One or more speakers (214) and/or annunciators (215) are often associated with computing platforms, too. The speakers (214) may be used to reproduce audio and music, such as the speaker of a wireless telephone or the speakers of a personal computer. Annunciators (215) may take the form of simple beep emitters or buzzers, commonly found on certain devices such as PDAs and PIMs.

These user input and output devices may be directly interconnected (28′, 28″) to the CPU (21) via a proprietary bus structure and/or interfaces, or they may be interconnected through one or more industry open buses such as ISA, EISA, PCI, etc.

The computing platform is also provided with one or more software and firmware (2101) programs to implement the desired functionality of the computing platforms.

Turning to now FIG. 2b, more detail is given of a generalized organization of software and firmware (2101) on this range of computing platforms. One or more operating system (“OS”) native application programs (223) may be provided on the computing platform, such as word processors, spreadsheets, contact management utilities, address book, calendar, email client, presentation, financial and bookkeeping programs.

Additionally, one or more “portable” or device-independent programs (224) may be provided, which must be interpreted by an OS-native platform-specific interpreter (225), such as Java™ scripts and programs.

Often, computing platforms are also provided with a form of web browser or micro-browser (226), which may also include one or more extensions to the browser such as browser plug-ins (227).

The computing device is often provided with an operating system (220), such as Microsoft Windows™, UNIX, IBM OS/2™, IBM AIX™, open source LINUX, Apple's MAC OS™, or other platform specific operating systems. Smaller devices such as PDA's and wireless telephones may be equipped with other forms of operating systems such as real-time operating systems (“RTOS”) or Palm Computing's PalmOS™.

A set of basic input and output functions (“BIOS”) and hardware device drivers (221) are often provided to allow the operating system (220) and programs to interface to and control the specific hardware functions provided with the computing platform.

Additionally, one or more embedded firmware programs (222) are commonly provided with many computing platforms, which are executed by onboard or “embedded” microprocessors as part of the peripheral device, such as a micro controller or a hard drive, a communication processor, network interface card, or sound or graphics card.

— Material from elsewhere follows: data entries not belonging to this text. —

Calculated properties

| crystal | space group | system | method | remark | result |
|---|---|---|---|---|---|
| YTe3 | Cmcm | - | vdW-DF3-opt2 | - | net magnetic moment μ 0.00 μB per atom |
| Nb2Se3 | P21/m | - | r²SCAN | - | average surface energy γ_avg of the Wulff particle 0.30 J/m²; Wulff area fraction of the main facet family 66 %; flatness of the crystal's equilibrium form 3.83; degree of elongation of the equilibrium particle shape 1.02; ECS sphericity 0.65; E_f of a 5 nm nanoparticle -0.929 eV/atom |
| calcite-type FeBO3 | - | - | r2SCAN+U+rVV10 | - | net magnetic moment μ 0.00 μB per atom |
| BaZn12(1 0 1) slab | I4/mmm | - | r²SCAN | on the first side of (101), next to Ba and Zn | r2SCAN energy of H2O fragments coadsorbed on neighboring sites -0.56 eV |
| SmHf2N3 | P-3m1 | - | r²SCAN | - | average volume per atom 12.8 Å³/atom |
| Ta2NbRu3 | Pmma | (100) surface | r²SCAN | - | γ_surf 2.24 J/m² |
| ordered Sr0.25Ca0.75O | R-3m | - | r2SCAN+U ΔSCF, scaled to measurement | - | estimated lowest 4f→5d absorption energy of Ce³⁺ 2.45 eV |
| La3Cu4Si4 | Immm | - | r²SCAN | - | DFT-r2SCAN adsorption energy of atomic hydrogen -0.90 eV; ΔE_ads(CH3) at the r²SCAN level -0.07 eV; atomic hydrogen adsorption energy minus CH3 adsorption energy from the r²SCAN meta-GGA -0.84 eV |
| SiSeS | P21/c | - | QSGW with the vertex | - | Eg (QSGW with vertex corrections) 4.61 eV; vertex-corrected QSGW direct band gap 4.66 eV |
| BaThV2O8 | I-4m2 | - | HSE06 | - | calculated minimum vertical gap between the valence and conduction bands 4.52 eV; calculated E_gap with SO coupling 4.45 eV |
| Y2Hf2N3 | C2/m | - | r²SCAN | - | degree of elongation of the equilibrium particle shape 1.21; flatness of the crystal's equilibrium form 1.01; Wulff area fraction of the main facet family 68 %; average surface energy γ_avg of the Wulff particle 1.447 J/m²; E_f of a 5 nm nanoparticle -1.472 eV/atom; ECS sphericity 0.83 |
| Ag2MgSnTe4 | I-42m | - | r2SCAN+rVV10 | - | crystal density 5.46 g/cm³; E_compound − E_competing phases 42 meV atom⁻¹; atomization energy per atom 3.04 eV/atom |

First-principles data

| Crystal | Space group | Method | Result |
|---|---|---|---|
| strontium gallium nitride Sr6GaN5 | P63/mcm | r²SCAN | compression modulus 67 GPa |
| rubidium gold bromide RbAuBr6 | P-1 | r²SCAN+rVV10 | EFG tensor eigenvalue Vzz for Rb 2.66 ×10²¹ V/m²; EFG asymmetry parameter η at the Rb site 0.50; absolute value of the nuclear quadrupole coupling constant of rubidium 8.57 MHz; highest-frequency Rb NQR line 4.46 MHz |
| calcium aluminum germanide CaAlGe | P-6m2 | r²SCAN | ρλ figure of merit along the worst transport axis 25.3 ×10⁻¹⁶ Ω m² |
| rubidium thallium cadmium bromide Rb2Tl2CdBr6 | C2/m | r²SCAN+rVV10 | average Bader volume of Rb 28.6 Å3; average Bader volume of Tl 33.8 Å3; average Bader volume of Cd 17.4 Å3; average Bader volume of Br 40.0 Å3 |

Formula, Symmetry, System, Functional, Remark, Result
Na3LaCl6, R3, -, LDA (VWN), -, calculated energy band gap 4.54 eV
Hf3ZrN4O2, Amm2, -, MACE-MPA-0 (machine-learned potential), -, average volume per atom 17.7 Å³ per atom
Ga2Al4P3As3, Pm, -0.5% biaxial strain in the (001) plane, HSE06@PBE, -, calculated lowest direct bandgap 2.027 eV
NbW2Al, I4/mmm, -, HSE06, -, calculated energy band gap 0.00 eV
CaZnSi, P-6m2, -, WC, -, density of electronic states g(E) within roughly 0.2 eV on either side of the Fermi level 0.426 states/eV per atom; Fermi-surface average of v_F 4.894 10⁵ m/s
CsS3Cl, R3m, -, PBEsol, -, average volume per atom 39.0 Å³ per atom
CFN, Pmmn, -, LDA, -, calculated energy band gap 5.98 eV
NaAg2AlCl6, R3, -, PBEsol, -, static relative permittivity 9.5
HfZrTaNbSn2, Aem2, -, mBEEF, doubtful: it includes the strain energy of another functional's geometry, energy relative to the C2 ordering 0.877 meV per atom
CuNbSe3, R-3, -, MACE-MPA-0 (machine-learned potential), -, elastic stiffness c11 43.65 GPa; elastic stiffness c12 84.39 GPa; elastic stiffness c13 46.96 GPa; elastic stiffness c33 101.3 GPa; elastic stiffness c44 -0.82 GPa
Pt7Pb, Fm-3m, +2% biaxial strain in the (110) plane, SevenNet-0 (machine-learned potential), -, average volume per atom 16.8 Å³ per atom
Ag3P11, Cm, under 3 GPa pressure, LDA, -, m_h* (harmonic average over directions) 0.324 m_e
La3RuSn, Pm-3m, -, PBEsol, -, average volume per atom 30.9 Å³ per atom
LaLuP2, R-3m, -, rMS-RPBEl, -, average volume per atom 24.3 Å³ per atom
Ta2Pt2AlIn, P-4m2, -, r2SCAN+rVV10, -, average volume per atom 19.0 Å³ per atom
Mg4ZrAg5, P4/mmm, -, PBEsol, -, optical reflectivity at a wavelength of 589 nm 70.22 %; refractive index n (λ = 589 nm) 1.743; imaginary refractive index (589 nm) 3.986; refractive index n (λ = 193 nm) 0.825; imaginary refractive index (193 nm) 1.400
PbGeS2O8, R-3m, keeping the BaGeS2O8 lattice, HSE06, -, calculated energy band gap 4.23 eV
C3H6N8, P-1, -, r2SCAN+D3(BJ), doubtful, m_h* (harmonic average over directions) 2.778 m_e
Ca3CoO, Pm-3m, -, PBEsol, without LO-TO splitting, highest phonon wavenumber at q = 0 (without LO–TO splitting) 328 cm-1
AgGaSeSO8, C2/m, ordered C2/m structure with 100% unlike-atom pairs, PBEsol, -, electron effective mass m* 0.51 m_e
PbCd3S3Te, R3m, -, r2SCAN, -, average volume per atom 29.5 Å³ per atom
Ni4V2Ge5, Ibam, -, r2SCAN, -, average volume per atom 13.6 Å³ per atom
Fe5PtNi6, Immm, -, TM, -, calculated energy band gap 0.00 eV
In5AsSb4, I-4, -, TASK, doubtful: the gap is so narrow that the bands may be inverted, electron effective mass m* 0.02 m_e
MnIrPt6, I4/mmm, +1.2% biaxial strain in the (001) plane, r2SCAN+rVV10, -, density of electronic states g(E) within roughly 0.4 eV on either side of the Fermi level 0.994 states/eV per atom; highest spin magnetic moment among all atomic sites 4.279 μB
TaCo4Ge6, I-42m, -, r2SCAN, -, average volume per atom 14.4 Å³ per atom
Cs3RbIr2Cl2Br10, Pmm2, under 4 GPa pressure, r2SCAN, -, density of electronic states g(E) within roughly 0.4 eV on either side of the Fermi level 0.531 states/eV per atom; highest spin magnetic moment among all atomic sites 0.569 μB
C8H4N2O2, P21/c, -, evGW0@PBEsol, -, calculated energy band gap 5.84 eV
YSc2In2N5, I4/mmm, -, PET-OMat-S (machine-learned potential), -, average volume per atom 12.9 Å³ per atom
Fe2Co2Sn, R-3m, -, PBEsol, without LO-TO splitting, highest phonon wavenumber at q = 0 (without LO–TO splitting) 259 cm-1
Sc2InTe, R3m, -, mBEEF, -, density of electronic states g(E) within roughly 0.2 eV on either side of the Fermi level 0.741 states/eV per atom; Fermi-surface average of v_F 2.767 10⁵ m/s
CsNa2P, Pmmn, -, HSE06, -, calculated energy band gap 0.94 eV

As such, FIGS. 2 a and 2 b describe in a general sense the various hardware components, software and firmware programs of a wide variety of computing platforms, including but not limited to personal computers, PDAs, PIMs, web-enabled telephones, and other appliances such as WebTV™ units. As such, we now turn our attention to disclosure of the present invention relative to the processes and methods preferably implemented as software and firmware on such a computing platform. It will be readily recognized by those skilled in the art that the following methods and processes may be alternatively realized as hardware functions, in part or in whole, without departing from the spirit and scope of the invention.

Service-Based Embodiments

Alternative embodiments of the present invention include some or all of the foregoing logical processes and functions of the invention being provided by configuring software, deploying software, downloading software, distributing software, or remotely serving clients in an on demand environment.

Software Deployment Embodiment. According to one embodiment of the invention, the methods and processes of the invention are distributed or deployed as a service by a service provider to a client's computing system(s).

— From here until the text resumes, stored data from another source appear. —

* AlTlFr2F6 (110) surface (space group Fm-3m, No. 225), t_film = 12.9 Å: HISS electron affinity χ 1.66 eV
* ZrTeS4 (space group P2/m, No. 10), free-standing 2D crystal, 4 monolayers: HISS+SOC electron affinity χ 4.74 eV
* NaLaSe2 (space group R-3m), (10-10) surface, 12.5 Å film: LDA electron affinity χ 3.20 eV
* AcScTeO6 (space group P312), (11-20) surface, 5.4 Å film: HSE06 electron affinity χ 3.55 eV
* InLaOSe2 (110) surface (space group Aem2, No. 39), t_film = 7.9 Å: HISS electron affinity χ 3.59 eV
* BiHgBaNa (110) surface (space group F-43m, No. 216), t_film = 11.3 Å: HISS+SOC electron affinity χ 2.53 eV
* AlInTe3 (100) surface (space group P2_1/c, No. 14), t_film = 12.4 Å: PBEsol electron affinity χ 4.51 eV
* CaCsSbCl6 (11-20) surface (space group P312, No. 149), t_film = 3.5 Å: optPBE-vdW electron affinity χ 4.17 eV
* PbBa4At4, (001)-cut slab, ~11 Å thick, indexed on the ordered crystal's axes, outermost At replaced by Cl: HSE06 electron affinity χ 1.68 eV
* BeCdSe2 (space group Pmc21), (010) surface, 20.9 Å film: r2SCAN electron affinity χ 3.51 eV
* CoC4N2H4Cl2 (space group Cmmm), sheet, 1 layer: rVV10 (remark: doubtful) electron affinity χ 4.31 eV
* Si3C2Ge (space group Pmn21), (100) surface, 6.2 Å film: HSE06 (remark: doubtful: this k-mesh is coarse for a metal) electron affinity χ 4.44 eV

Simulation summary

Crystal, Space group, Functional, Result
KCoPO4·H2O, Pc, r2SCAN+U, net magnetization 0.00 μB/atom
Li3Ce2PuS6, No. 12, r²SCAN, m_e* 20.00 mₑ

Computed values

AlNi (space group #221), Pt diffusion via vacancies, at an Al lattice site with a paired Al vacancy, rich limits bounded by the pure elements or by spontaneously forming vacancies, no competing compounds included by RPBE on r2SCAN geometries (remark: the same calculation in r2SCAN missed its lab check; an upper bound; diffusion in real samples may be far faster) → activation energy of diffusion with equilibrium vacancies (Ni-rich) 2.49 eV, activation energy of diffusion with equilibrium vacancies (Al-rich) 3.53 eV
Mo (space group #229), Ti diffusion via vacancies, occupying the Mo lattice site, associated with a missing Mo atom by PBEsol on r2SCAN geometries (remark: the same calculation in r2SCAN missed its lab check on differences between solutes) → activation energy of diffusion with equilibrium vacancies 4.38 eV, activation energy of diffusion at a fixed vacancy concentration 1.40 eV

DFT results

Within MACE-MPA-0 (machine-learned potential), Tl2AgInCl6 in P-3m1 is found to have a ΔEf of -1.1 eV atom⁻¹.
SnTi2Sr3O9 in P4/mmm, #123 (uniaxial strain ∥ [100]: -1.2%) was studied in MACE-MPA-0 (machine-learned potential), where its elastic strain energy equals 1.512 meV atom⁻¹ and its σ_uniaxial (tensile > 0) equals -3.213 GPa.
CaCu5-type Ni5La (P = 4 GPa) was studied in vdW-DF, where its density of states within about 0.2 eV of the Fermi energy equals 1.195 states/eV per atom.
hexagonal Gd2O3 in P-3m1 (+2% biaxial strain in the (0001) plane) was studied in r2SCAN, where its magnetic moment equals 2.8 Bohr magnetons per atom.
Sn2SSe3 in P-3m1 (-2% uniaxial strain along [1-100]) was studied in MACE-MPA-0+D3(BJ) (machine-learned potential), where its elastic strain energy equals 2.667 meV atom⁻¹ and its σ_uniaxial (tensile > 0) equals -1.720 GPa.
Within PBEsol, ordered Ga0.25Al0.75As in P-3m1, #164 (-3.6% biaxial strain parallel to (11-20)) is found to have a density of states within about 0.2 eV of the Fermi energy of 0.285 states/eV per atom, an elastic strain energy of 20.54 meV atom⁻¹ and an average in-plane stress (tensile positive) of -5.040 GPa.
Within PET-OMat-S (machine-learned potential), Zn2Ba3As4 in C2/m, #12 is found to have a ΔEf of -0.8 eV atom⁻¹.
hcp Ag in P63/mmc (+2.4% biaxial strain in the (10-10) plane) was studied in SCC-DFTB (tight binding) (remark: without LO-TO splitting), where its highest optical phonon frequency at Γ equals 107 cm^-1.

DFT results

Al4C2Ge in R3m | r2SCAN+rVV10 (remark: doubtful: it includes the strain energy of another functional's geometry) | formation energy 0.09 eV atom⁻¹
Na2PbO2 in P212121 | LDA (remark: doubtful: it includes the strain energy of another functional's geometry) | formation energy -1.49 eV atom⁻¹
La3Ni2CuZn12 in P-62m | GGA-PBE | formation energy -0.26 eV atom⁻¹
Nb3AsP2 in Cm, ordered, space group Cm, 25% unlike pairs | GGA-PBE (remark: doubtful: it includes the strain energy of another functional's geometry) | formation energy -0.91 eV atom⁻¹
NbPtSiP in P4/nmm | optB88-vdW (remark: doubtful: it includes the strain energy of another functional's geometry) | formation energy -0.33 eV atom⁻¹
In4P2AsSb in Pmm2 | GGA-PBE | formation energy -0.18 eV atom⁻¹
AlLuO3 in P-3m1 | GGA-PBE (remark: doubtful: it includes the strain energy of another functional's geometry) | formation energy -2.78 eV atom⁻¹
ZnTe in P63mc | GGA-PBE | formation energy -0.59 eV atom⁻¹; vs observed: ZnTe (F-43m): formation enthalpy -28.5 kcal/mol (298 K)
Sc2PbSnO6 in Pmm2 | GGA-PBEsol | formation energy -2.08 eV atom⁻¹
TiVSi4 in Amm2 | MACE-MPA-0 (machine-learned potential) | formation energy -0.44 eV atom⁻¹
L10 TiAl | SCAN (remark: doubtful: it includes the strain energy of another functional's geometry) | formation energy -0.45 eV atom⁻¹; vs observed: formation enthalpy -72.7 kJ/mol, or -0.377 eV per atom
LaLuGa2O6 in P4/mmm | RPBE (remark: doubtful: it includes the strain energy of another functional's geometry) | formation energy -2.20 eV atom⁻¹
tetragonal Cs2I4Se in I4/mmm, biaxially strained by -1.2% in the (001) plane
functional: HSE
calculated band gap: 2.55 eV

monoclinic CuNbO3 in C2/m, biaxially strained by -3% in the (100) plane
functional: DD-RSH-CAM
calculated band gap: 3.07 eV
expt.: unstrained CuNbO3 (C2/m): band gap 2.0 eV (approximate value)

cubic FO4STl3 in P-43m, same cell size and shape as Cs3SO4F
functional: LDA
calculated band gap: 1.87 eV

Si4Ge3Sn in Cm, -3% biaxial strain in the (001) plane
functional: r²SCAN
calculated band gap: 0.00 eV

Turning to FIG. 3a, the deployment process begins (3000) by determining (3001) if there are any programs that will reside on a server or servers when the process software is executed. If this is the case, then the servers that will contain the executables are identified (309). The process software for the server or servers is transferred directly to the servers storage via FTP or some other protocol or by copying through the use of a shared files system (3 10). The process software is then installed on the servers (31 1).

Next, a determination is made on whether the process software is to be deployed by having users access the process software on a server or servers (3002). If the users are to access the process software on servers, then the server addresses that will store the process software are identified (3003).

In step (3004) a determination is made whether the process software is to be developed by sending the process software to users via e-mail. The set of users where the process software will be deployed are identified together with the addresses of the user client computers (3005). The process software is sent via e-mail to each of the user's client computers. The users then receive the e-mail (305) and then detach the process software from the e-mail to a directory on their client computers (306). The user executes the program that installs the process software on his client computer (312) then exits the process (3008).

A determination is made if a proxy server is to be built (300) to store the process software. A proxy server is a server that sits between a client application, such as a Web browser, and a real server. It intercepts all requests to the real server to see if it can fulfill the requests itself. If not, it forwards the request to the real server. The two primary benefits of a proxy server are to improve performance and to filter requests. If a proxy server is required then the proxy server is installed (301). The process software is sent to the servers either via a protocol such as FTP or it is copied directly from the source files to the server files via file sharing (302). Another embodiment would be to send a transaction to the servers that contained the process software and have the server process the transaction, then receive and copy the process software to the server's file system. Once the process software is stored at the servers, the users via their client computers, then access the process software on the servers and copy to their client computers file systems (303). Another embodiment is to have the servers automatically copy the process software to each client and then run the installation program for the process software at each client computer. The user executes the program that installs the process software on his client computer (312) then exits the process (3008).

Lastly, a determination is made on whether the process software will be sent directly to user directories on their client computers (3006). If so, the user directories are identified (3007). The process software is transferred directly to the user's client computer directory (307). This can be done in several ways such as, but not limited to, sharing of the file system directories and then copying from the sender's file system to the recipient user's file system or alternatively using a transfer protocol such as File Transfer Protocol (“FTP”). The users access the directories on their client file systems in preparation for installing the process software (308). The user executes the program that installs the process software on his client computer (312) then exits the process (3008).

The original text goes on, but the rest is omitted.